| REQUIRED WORK |
Using the data below, show every line where the word "singlet" occurs.

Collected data
Relaxed structures from a DFT study of gaseous CBr3; name: tribromomethyl radical

They can include metastable forms and fragments. An ion may have rearranged or come apart. Learned potentials proposed many of the starting structures.

The neutral form of CBr3 (3 Br and 1 C atoms, doublet), relaxed in ωB97X-D3(BJ):
4
pbc="F F F"
C -0.038 -0.145 0.135
Br 1.813 -0.163 0.231
Br -0.839 -0.934 -1.339
Br -0.937 1.243 0.973

The cation of CBr3 (3 Br and 1 C atoms, charge +1, singlet), relaxed in ωB97X-D3(BJ):
4
pbc="F F F"
C 0 0 0
Br 1.799 -0.044 0.039
Br -0.904 -1.091 -1.109
Br -0.895 1.136 1.07

The anion of CBr3 (3 Br and 1 C atoms, charge -1, singlet), relaxed in ωB97X-D3(BJ):
4
pbc="F F F"
C -0.189 -0.418 0.453
Br 1.816 -0.251 0.22
Br -0.843 -0.825 -1.42
Br -0.785 1.495 0.747
Relaxed structures: VO2

A uniaxial stress strained VO2 along [001]. Positive strain is tensile. The atoms and the rest of the lattice relaxed, so that the only stress is the imposed one.

VO2 (P42/mnm), -1.2% uniaxial strain along [001], spin-polarized, relaxed in PBEsol (VASP):
{"group": "P4_2/mnm", "cell": {"a": 4.555, "c": 2.773}, "sites": [["O", "4g", 0.2019, 0.7981, 0], ["V", "2b", 0, 0, 0.5]]}

VO2 (P42/mnm), +1.2% uniaxial strain along [001], spin-polarized, relaxed in PBEsol (VASP):
{"group": "P4_2/mnm", "cell": {"a": 4.524, "c": 2.84}, "sites": [["O", "4g", 0.2005, 0.7995, 0], ["V", "2b", 0, 0, 0.5]]}

VO2 (P42/mnm), +2.4% uniaxial strain along [001], spin-polarized, relaxed in PBEsol (VASP):
{"group": "P4_2/mnm", "cell": {"a": 4.508, "c": 2.874}, "sites": [["O", "4g", 0.1999, 0.8001, 0], ["V", "2b", 0, 0, 0.5]]}

VO2 (P42/mnm), +2.4% uniaxial strain along [001], other dimensions held, spin-polarized, relaxed in PBEsol (VASP):
{"group": "P4_2/mnm", "cell": {"a": 4.54, "c": 2.874}, "sites": [["O", "4g", 0.1995, 0.8005, 0], ["V", "2b", 0, 0, 0.5]]}

Relaxed structures: Ge3Si13

The amount of P in Ge3Si13 was varied, by putting it in place of one Si atom (site 7 of 13) in cells of 32 and 16 atoms. In each cell the atoms and the lattice relaxed.

P substituting for Si (site 7 of 13) in Ge3Si13 (Cm), 3.85% P, relaxed in PBEsol (GPAW):
32
Lattice="-0.5932 3.8656 6.6819 0.5785 3.8944 -6.6999 -12.5956 -1.9159 0.0041" pbc="T T T"
Ge -1.252 3.893 -4.611
Ge -11.425 1.972 -4.358
Si -4.467 1.952 -3.765
Si -2.126 1.946 -3.543
Si -7.627 3.886 -2.92
Si -5.291 3.9 -2.726
Si -10.839 1.963 -2.053
Si -8.497 1.961 -1.871
Si -1.523 1.943 -1.269
Si -1.491 5.826 -1.275
Si -11.758 0.027 -1.083
Si -11.739 3.904 -1.088
Si -4.72 0.005 -0.431
Si -4.719 3.891 -0.437
Si -2.374 -0.009 -0.243
Si -2.369 3.897 -0.247
Si -7.85 1.953 0.391
P -7.888 5.829 0.402
Si -5.526 1.95 0.626
Si -5.578 5.829 0.612
Ge -11.08 -0.002 1.205
Ge -11.077 3.92 1.201
Si -8.7 0.024 1.458
Si -8.701 3.884 1.456
Ge -1.793 3.879 2.082
Ge -11.941 1.961 2.328
Si -5.023 1.945 2.929
Si -2.692 1.945 3.164
Si -8.213 3.901 3.773
Si -5.883 3.878 3.966
Si -11.414 1.955 4.655
Si -9.067 1.952 4.814

P substituting for Si (site 7 of 13) in Ge3Si13 (Cm), 7.69% P, relaxed in PBEsol (GPAW):
16
Lattice="0 3.8834 0 -0.5972 0 6.6586 12.5712 -1.9417 -0.0236" pbc="T T T"
P 4.718 0 0.407
Si 7.015 0 0.604
Ge 1.539 1.942 1.186
Si 3.912 1.942 1.432
Ge 10.781 1.942 2.069
Ge 0.655 0 2.324
Si 7.533 0 2.901
Si 9.869 0 3.112
Si 4.384 1.942 3.76
Si 6.706 1.942 3.94
Si 1.179 0 4.646
Si 3.523 0 4.791
Si 10.46 0 5.383
Si 0.242 1.942 5.572
Si 7.245 1.942 6.222
Si 9.596 1.942 6.408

| SOLUTION TO THIS TASK |
The cation of CBr3 (3 Br and 1 C atoms, charge +1, singlet), relaxed in ωB97X-D3(BJ):
The anion of CBr3 (3 Br and 1 C atoms, charge -1, singlet), relaxed in ωB97X-D3(BJ):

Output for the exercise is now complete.